Task to carry out: Check the passage below on Harvard and Asia and decide whether it agrees with each statement: (a) Singapore ranks higher than Japan among the countries that send students to Harvard; (b) Harvard students are traveling abroad less and less often; (c) the Kumbh Mela takes place every year. For each one, answer yes or no and quote the deciding words exactly.

Document segment:
━━━━━━━━━━━━━━━━━━━━━━━━━━━━━━

China, with 686 students, has the largest non-U.S. student contingent at Harvard. Of the top 10 countries that send students to Harvard, five are from Asia, including South Korea, third overall; India at fourth; Singapore at seventh; and Japan, which is 10th.

Once here, students can select from hundreds of classes on Asia-related topics ranging from language instruction to religion to history, from governance to business to global health, from art to energy to engineering to a host of others.

Most other Harvard students don’t stay put for their entire academic careers, either. Harvard students travel abroad with increasing frequency, with China the most popular destination by far, according to Dominguez.

Research opportunities are numerous and are supported by several regional centers and institutes that cover Asia and South Asia, including China, through the Fairbank Center, Japan, through the Reischauer Institute, and Korea, through the Korea Institute. Chinese studies are fostered further through the China Fund, an academic venture effort that promotes research on topics important to the nation. These regional programs can help to coordinate work from researchers across the University. In January, for example, the South Asia Institute (SAI) spearheaded a cross-disciplinary, University-wide effort to visit and conduct research at India’s Kumbh Mela, a religious gathering that occurs only every 12 years.

━━━━━━━━━━━━━━━━━━━━━━━━━━━━━━

Collected material:
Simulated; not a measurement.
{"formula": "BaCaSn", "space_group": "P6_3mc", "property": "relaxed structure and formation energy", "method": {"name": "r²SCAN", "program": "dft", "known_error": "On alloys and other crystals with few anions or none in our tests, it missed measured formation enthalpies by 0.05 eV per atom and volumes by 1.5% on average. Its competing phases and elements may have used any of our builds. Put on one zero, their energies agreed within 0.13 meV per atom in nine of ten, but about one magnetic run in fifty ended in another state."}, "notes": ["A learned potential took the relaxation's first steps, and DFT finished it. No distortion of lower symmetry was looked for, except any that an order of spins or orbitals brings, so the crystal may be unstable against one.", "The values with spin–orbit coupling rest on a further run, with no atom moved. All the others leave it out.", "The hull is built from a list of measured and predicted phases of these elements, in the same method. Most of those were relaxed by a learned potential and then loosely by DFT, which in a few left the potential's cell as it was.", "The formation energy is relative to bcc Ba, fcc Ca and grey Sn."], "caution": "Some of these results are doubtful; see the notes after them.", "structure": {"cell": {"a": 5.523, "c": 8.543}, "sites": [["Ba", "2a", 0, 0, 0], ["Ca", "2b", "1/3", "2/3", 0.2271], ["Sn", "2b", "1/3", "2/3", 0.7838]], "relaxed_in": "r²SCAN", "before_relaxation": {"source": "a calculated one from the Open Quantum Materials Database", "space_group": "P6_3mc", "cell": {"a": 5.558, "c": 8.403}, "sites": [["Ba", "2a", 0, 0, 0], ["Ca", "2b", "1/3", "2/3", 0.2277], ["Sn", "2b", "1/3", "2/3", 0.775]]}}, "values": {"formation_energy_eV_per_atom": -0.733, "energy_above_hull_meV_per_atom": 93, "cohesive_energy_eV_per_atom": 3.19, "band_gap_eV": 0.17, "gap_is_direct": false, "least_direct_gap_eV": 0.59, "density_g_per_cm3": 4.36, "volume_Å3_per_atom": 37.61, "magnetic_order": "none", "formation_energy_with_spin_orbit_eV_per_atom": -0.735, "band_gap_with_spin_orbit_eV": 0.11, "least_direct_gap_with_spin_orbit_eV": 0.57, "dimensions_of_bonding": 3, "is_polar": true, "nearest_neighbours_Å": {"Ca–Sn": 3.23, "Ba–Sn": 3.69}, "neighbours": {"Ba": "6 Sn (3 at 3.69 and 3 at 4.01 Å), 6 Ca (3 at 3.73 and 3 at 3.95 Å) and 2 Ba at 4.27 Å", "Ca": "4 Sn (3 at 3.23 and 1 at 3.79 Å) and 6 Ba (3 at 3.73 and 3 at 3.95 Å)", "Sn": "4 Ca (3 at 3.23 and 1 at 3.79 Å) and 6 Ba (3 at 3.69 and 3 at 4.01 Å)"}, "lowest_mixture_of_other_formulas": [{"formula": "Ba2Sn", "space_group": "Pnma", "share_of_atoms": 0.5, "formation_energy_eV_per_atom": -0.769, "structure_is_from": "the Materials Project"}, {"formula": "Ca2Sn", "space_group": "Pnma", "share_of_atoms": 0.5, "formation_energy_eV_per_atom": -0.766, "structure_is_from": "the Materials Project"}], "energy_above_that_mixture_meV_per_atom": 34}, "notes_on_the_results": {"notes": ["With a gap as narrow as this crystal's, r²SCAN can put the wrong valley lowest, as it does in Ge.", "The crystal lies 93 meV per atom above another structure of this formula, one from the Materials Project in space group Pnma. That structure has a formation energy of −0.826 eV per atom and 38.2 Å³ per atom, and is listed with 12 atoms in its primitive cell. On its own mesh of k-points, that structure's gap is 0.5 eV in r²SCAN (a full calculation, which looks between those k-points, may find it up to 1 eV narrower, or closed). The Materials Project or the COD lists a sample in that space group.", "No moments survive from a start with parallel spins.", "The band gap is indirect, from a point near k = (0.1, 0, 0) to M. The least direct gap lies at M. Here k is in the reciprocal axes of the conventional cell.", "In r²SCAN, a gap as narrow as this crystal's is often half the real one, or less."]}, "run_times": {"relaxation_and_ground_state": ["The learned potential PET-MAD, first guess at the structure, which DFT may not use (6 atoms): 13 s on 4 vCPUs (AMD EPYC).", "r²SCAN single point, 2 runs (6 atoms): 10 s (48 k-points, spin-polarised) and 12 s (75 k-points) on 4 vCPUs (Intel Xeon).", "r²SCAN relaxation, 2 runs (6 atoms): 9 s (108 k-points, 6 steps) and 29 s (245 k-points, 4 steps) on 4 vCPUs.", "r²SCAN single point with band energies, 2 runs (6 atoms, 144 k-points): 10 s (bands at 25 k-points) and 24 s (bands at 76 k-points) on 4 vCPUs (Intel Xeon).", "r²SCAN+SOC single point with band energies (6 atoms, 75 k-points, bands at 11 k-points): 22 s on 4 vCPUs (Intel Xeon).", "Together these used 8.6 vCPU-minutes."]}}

━━━━━━━━━━━━━━━━━━━━━━━━━━━━━━

Exercise result:
(a) Yes: "Singapore at seventh; and Japan, which is 10th"
(b) No: "Harvard students travel abroad with increasing frequency"
(c) No: "a religious gathering that occurs only every 12 years"